Saxophonist Elton Dean should be no stranger to long-time aficionados of the British progressive rock/jazz scene. Eons ago, Elton was one of the driving forces behind the legendary Soft Machine, and also spent time with such famed jazz luminaries as Keith Tippett and Carla Bley. Longtime friend and collaborator Mark Hewins joins Elton and contributes guitar and guitar synthesizer for a CD of instrumental improvisations.
Comprised of just three long tracks, the music contained here is very abstract, with Dean’s melodic bursts leading the way, while Hewins squeezes out all sorts of sounds from his guitar arsenal.

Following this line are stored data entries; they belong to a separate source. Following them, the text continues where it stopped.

## (La, Al) co-substituted perovskite SrTiO3 (1 La on Sr sites and 1 Al on Ti sites per 4 formula units), lowest-energy configuration found, (001) film under -3% biaxial strain, space group P2, pseudocubic axes with a ≤ b, single domain, constant strain, 0 K
r²SCAN+rVV10 with its own Born charges and ε∞ results
remark: this method missed its lab check; for one orientation of the dopants; omits the quantum motion that keeps real SrTiO3 non-polar
total (electronic + ionic) dielectric constant along a: 42.6
static κ along the b axis: 58.1
c-axis static dielectric constant: 116

## amorphous ternary oxide containing indium and zinc in a mole ratio of 1 to 3, O vacancy (charge +1; the missing O was bonded to 4 Zn; nearest metals Zn at 1.9 Å, Zn at 2.1 Å, Zn at 2.3 Å, Zn at 2.4 Å and Zn at 3.4 Å)
LAK on r²SCAN geometries results
remark: not checked against measurements; a learned potential made the glass; the structure isn't a minimum in HSE06; it may ionize in a larger cell; this form is never the stable one in HSE06
second-moment width √M2 of the full In, Ga and H ESR hyperfine envelope: 9.0 mT
square root of the second central moment of the full EPR spectrum due to In, Ga and H hyperfine interactions without the nucleus contributing most: 7.0 mT
participation ratio (PR) of the spin density as a fraction of a roughly 150-atom cell: 0.095

## bare AlN(10-10), C atom (in CH3; bonded to 3 H, and to Al of the surface) of reacted AlMe2Cl (split into CH3AlCl (on Al and N) and CH3 (on Al)), coverage 1.08 per nm²
r²SCAN ΔSCF on r²SCAN+rVV10 geometries results
remark: not checked against measurements; other products may be lower
C 1s binding energy shift relative to C bonded to 3 H and Al in gas-phase AlMe2Cl: -2.43 eV
initial-state part of the C 1s shift (relative to C bonded to 3 H and Al in gaseous AlMe2Cl): -1.04 eV
final-state (screening) part of the C 1s shift (relative to C bonded to 3 H and Al in gaseous AlMe2Cl): -1.39 eV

He rarely gets to break a sweat however, as he mainly adds layer upon layer of sound effects and atmosphere. That maybe my problem with this CD-the songs are so meditative and repetitive that much is undistinguishable and unmemorable. This is especially true of the opening twenty- four-minute title track. While Dean’s sax lines are well played, the song drones on for way too long, and Hewins does nothing more than conjure up gongs, blips, and other odd percussion sounds with his MIDI guitar.
Mid-way through “Sylvan” the guitarist starts to come out of his shell slightly with some interesting sitar sounds, as well as some trebly, bottom heavy rumblings. Unfortunately it is not nearly enough to carry the song, as Dean is just squonking away quietly in the background, seemingly oblivious to the goings on. The last track, “Merilyn’s Cave”, is probably the most appealing of the three, as it contains some stabs at melody in addition to some quirky MIDI guitar noodling that add a spacey edge to it.
In summary, a CD that I really wanted to like, but overall it is just too abstract and lacks any focus, even after repeated listens. For sax freaks only…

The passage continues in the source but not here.